Based on the article about South Africa and the World Cup, what are the answers to these questions?
1. Which team did Bafana Bafana beat in a friendly match?
2. How much did the stadium in Nelspruit cost?
3. What did the government's arms procurement deal cost the state?

Exercise text ->
= Beginning of Section =
South Africa's World Cup Moment

In the visitors’ Center at Cape Town’s new Green Point Stadium there is a quote by former president Thabo Mbeki: “The World Cup will be remembered as a moment when Africa stood tall and resolutely turned the tide of centuries of poverty and conflict.” Archbishop Desmond Tutu believes the tournament to be “as important as Obama getting into the White House” for black people; Nelson Mandela has personally selected (we are told) and participated in the recording of a song for the opening ceremony.

The redemptive expectations are huge — as is the optimism, since the Bafana Bafana, the South African team, beat Denmark in a friendly match over the weekend.

A generation ago Mandela’s support enabled the South African Springboks to win the 1995 Rugby World Cup in Johannesburg, and in the process, the myth goes, won white South Africans over to his side. If the Rugby World Cup offered political redemption, then, this month’s soccer World Cup has been peddled as some form of economic redemption.

But there is, in truth, as little possibility of economic benefit for the host nation as there is of victory for the home team.

Certainly, the World Cup gave the country a hedge against the global recession, and has produced a temporary growth spurt. It has prompted a very necessary upgrading of transport infrastructure, and has demonstrated that South Africa has formidable technical capacity.

But what was originally going to cost the South African taxpayer a few million euros now stands to cost anywhere between €3 and €5 billion. The country’s short-term returns on its investment will be minimal, and it could well be left with a herd of white elephant stadiums that will sap the economy for decades to come. The last three hosts of the World Cup — Germany, Japan and South Korea — could afford such risk. But can South Africa?

The town of Nelspruit, capital of a corrupt and desperately poor province, now has a stadium that cost €137 million and that will host four unmemorable first-round matches before beginning the inexorable process of tropical rot.

If Cape Town had upgraded an existing stadium rather than built a new one, it would have forfeited the ability to host one of the semifinals, but the state could have used money saved to house a quarter of a million people.

In Johannesburg, the cost escalation for the construction of the “African Calabash” to $350 million has meant a radical cutback in capital expenditure in a city that is falling apart.

Why did the South Africa fight so hard, and spend so much, to host this tournament?

The South African government believes the benefit is intangible, and immeasurable — a “Mandela moment” all over again; a jab in the eye of Afro-pessimism; invaluable global coverage; the cementing of national pride and identity.

The country is aglitter with flags, aglow with good feeling. The world is talking about South Africa, and South Africans themselves are using the tournament to imagine the country of their dreams. Can you put a price on that?

“No,” says a senior government official who was part of the process. “We could never have bought this market exposure.” Still, she admits, “it’s a huge risk. If we get it wrong, it could do serious damage to our reputation. When the world’s cameras are trained on you, sure they pick up the feel-good stories in this wonderful country, but they also look for trouble — which is not difficult to find in South Africa.”

South Africa has an obsession with reputation, manifested by a tendency toward bling: If we look good, we are good. A decade ago, this led the government into an arms procurement deal that cost the state $3 billion. It commissioned unnecessary jet fighters and submarines, which Mbeki defended by saying that South African needed to show the world that it was a global player.
= End of Section =
Data shown ->
= Beginning of Section =
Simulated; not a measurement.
{"formula": "C10H11NO3S", "space_group": "P-1", "property": "electric field gradients and quadrupole couplings", "method": {"name": "r²SCAN+rVV10", "program": "dft", "known_error": "In our tests on 74 crystals, 83 quadrupole couplings of various elements lay typically 10% from the measured ones, and within 25% four times in five, though small ones can be far off."}, "notes": ["The gradients are for atoms at rest. Vzz is the tensor's principal value of largest size. A coupling is the size of eQVzz/h, for the isotope's tabulated quadrupole moment Q (Stone, IAEA, INDC(NDS)-0833, 2021). A site's number counts its element's sites in the structure's order.", "Our tests had no ²H, and no ¹⁴N in a molecule. Where water or a CH₃, NH₃ or NH₄ group turns, a measured coupling is an average, and can be far smaller.", "The remaining notes are on the crystal's structure and ground state.", "In a crystal of molecules, the gap in r²SCAN+rVV10 was typically 35 to 45% narrower than by G₀W₀ in our tests."], "structure": {"cell": {"a": 6.808, "b": 7.927, "c": 9.454, "alpha": 100.39, "beta": 94.48, "gamma": 104.95}, "sites": [["C", "2i", -0.0003, 0.0485, 0.1924], ["C", "2i", 0.1997, 0.4384, 0.8352], ["C", "2i", 0.2173, 0.9427, 0.8465], ["C", "2i", 0.2253, 0.3863, 0.6762], ["C", "2i", 0.2484, 0.5231, 0.5887], ["C", "2i", 0.253, 0.7025, 0.6448], ["C", "2i", 0.2657, 0.4704, 0.4419], ["C", "2i", 0.2688, 0.821, 0.5502], ["C", "2i", 0.2833, 0.5882, 0.3497], ["C", "2i", 0.2836, 0.7636, 0.405], ["H", "2i", 0.0147, 0.9181, 0.142], ["H", "2i", 0.0385, 0.0662, 0.3093], ["H", "2i", 0.0372, 0.4206, 0.8463], ["H", "2i", 0.1096, 0.1504, 0.1531], ["H", "2i", 0.2567, 0.9714, 0.9637], ["H", "2i", 0.2623, 0.3582, 0.8993], ["H", "2i", 0.2669, 0.3335, 0.4037], ["H", "2i", 0.2682, 0.9578, 0.5885], ["H", "2i", 0.3298, 0.0406, 0.805], ["H", "2i", 0.297, 0.8581, 0.334], ["H", "2i", 0.2999, 0.546, 0.237], ["O", "2i", 0.2212, 0.232, 0.6276], ["O", "2i", 0.2647, 0.7207, 0.048], ["O", "2i", 0.453, 0.3168, 0.0926], ["N", "2i", 0.2382, 0.7621, 0.7919], ["S", "2i", 0.3304, 0.6625, 0.9108]], "relaxed_in": "r²SCAN+rVV10", "starting_structure": "a measured one from the Crystallography Open Database"}, "values": {"sites": {"C1": {"Vzz_1e21_V_per_m2": 0.89, "asymmetry": 0.24}, "C2": {"Vzz_1e21_V_per_m2": 2.07, "asymmetry": 0.36}, "C3": {"Vzz_1e21_V_per_m2": 4.02, "asymmetry": 0.24}, "C4": {"Vzz_1e21_V_per_m2": 4.24, "asymmetry": 0.27}, "C5": {"Vzz_1e21_V_per_m2": 1.31, "asymmetry": 0.74}, "C6": {"Vzz_1e21_V_per_m2": -3.1, "asymmetry": 0.25}, "C7": {"Vzz_1e21_V_per_m2": 3.65, "asymmetry": 0.2}, "C8": {"Vzz_1e21_V_per_m2": 2.4, "asymmetry": 0.45}, "C9": {"Vzz_1e21_V_per_m2": 2.72, "asymmetry": 0.07}, "C10": {"Vzz_1e21_V_per_m2": 3.71, "asymmetry": 0.08}, "H1": {"Vzz_1e21_V_per_m2": 2.81, "asymmetry": 0.03, "isotope": "2H", "quadrupole_coupling_size_MHz": 0.194, "highest_NQR_line_MHz": 0.147}, "H2": {"Vzz_1e21_V_per_m2": 2.77, "asymmetry": 0.04, "isotope": "2H", "quadrupole_coupling_size_MHz": 0.191, "highest_NQR_line_MHz": 0.145}, "H3": {"Vzz_1e21_V_per_m2": 2.64, "asymmetry": 0.04, "isotope": "2H", "quadrupole_coupling_size_MHz": 0.182, "highest_NQR_line_MHz": 0.139}, "H4": {"Vzz_1e21_V_per_m2": 2.76, "asymmetry": 0.02, "isotope": "2H", "quadrupole_coupling_size_MHz": 0.191, "highest_NQR_line_MHz": 0.144}, "H5": {"Vzz_1e21_V_per_m2": 2.71, "asymmetry": 0.09, "isotope": "2H", "quadrupole_coupling_size_MHz": 0.187, "highest_NQR_line_MHz": 0.144}, "H6": {"Vzz_1e21_V_per_m2": 2.62, "asymmetry": 0.04, "isotope": "2H", "quadrupole_coupling_size_MHz": 0.181, "highest_NQR_line_MHz": 0.138}, "H7": {"Vzz_1e21_V_per_m2": 2.87, "asymmetry": 0.03, "isotope": "2H", "quadrupole_coupling_size_MHz": 0.198, "highest_NQR_line_MHz": 0.15}, "H8": {"Vzz_1e21_V_per_m2": 2.79, "asymmetry": 0.09, "isotope": "2H", "quadrupole_coupling_size_MHz": 0.193, "highest_NQR_line_MHz": 0.149}, "H9": {"Vzz_1e21_V_per_m2": 2.67, "asymmetry": 0.07, "isotope": "2H", "quadrupole_coupling_size_MHz": 0.184, "highest_NQR_line_MHz": 0.141}, "H10": {"Vzz_1e21_V_per_m2": 2.86, "asymmetry": 0.04, "isotope": "2H", "quadrupole_coupling_size_MHz": 0.197, "highest_NQR_line_MHz": 0.15}, "H11": {"Vzz_1e21_V_per_m2": 2.87, "asymmetry": 0.04, "isotope": "2H", "quadrupole_coupling_size_MHz": 0.198, "highest_NQR_line_MHz": 0.151}, "O1": {"Vzz_1e21_V_per_m2": -17.3, "asymmetry": 0.2, "isotope": "17O", "quadrupole_coupling_size_MHz": 10.7, "highest_NQR_line_MHz": 3.19}, "O2": {"Vzz_1e21_V_per_m2": 12.2, "asymmetry": 0.13, "isotope": "17O", "quadrupole_coupling_size_MHz": 7.57, "highest_NQR_line_MHz": 2.26}, "O3": {"Vzz_1e21_V_per_m2": 11.5, "asymmetry": 0.12, "isotope": "17O", "quadrupole_coupling_size_MHz": 7.12, "highest_NQR_line_MHz": 2.13}, "N": {"Vzz_1e21_V_per_m2": -10.9, "asymmetry": 0.15, "Vzz_axis": "at 81° to its shortest bond (to C)", "isotope": "14N", "quadrupole_coupling_size_MHz": 5.41, "highest_NQR_line_MHz": 4.26}, "S": {"Vzz_1e21_V_per_m2": 4.67, "asymmetry": 0.35, "isotope": "33S", "quadrupole_coupling_size_MHz": 7.84, "highest_NQR_line_MHz": 4.0}}}, "ground_state": {"method": "r²SCAN+rVV10", "program": "dft", "energy_above_hull_meV_per_atom": 226, "magnetic_order": "none"}, "notes_on_the_results": {"notes": ["By Löwdin's projections, N's p orbital along the axis of Vzz holds 1.69 electrons, and the two across it 1.20 each on average. These counts move charge from anions to cations, so they compare only between sites with like neighbours, and to about 0.03 electron. In our tests such counts followed large changes of a gradient, but not always those of about 10%.", "The remaining notes are on the crystal's structure and ground state.", "Its volume ends 7% smaller than in the measured structure from which it began. The calculation leaves out thermal and zero-point expansion."]}, "run_times": {"this_property": ["r²SCAN+rVV10 single point with electric field gradients (52 atoms, 80 k-points): 16 s on 16 vCPUs (AMD EPYC).", "r²SCAN+rVV10 single point (52 atoms, 80 k-points): 25 s on 16 vCPUs (AMD EPYC).", "Together these used 11 vCPU-minutes."]}}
= End of Section =
The completed task ->
1. Denmark.
2. €137 million.
3. $3 billion.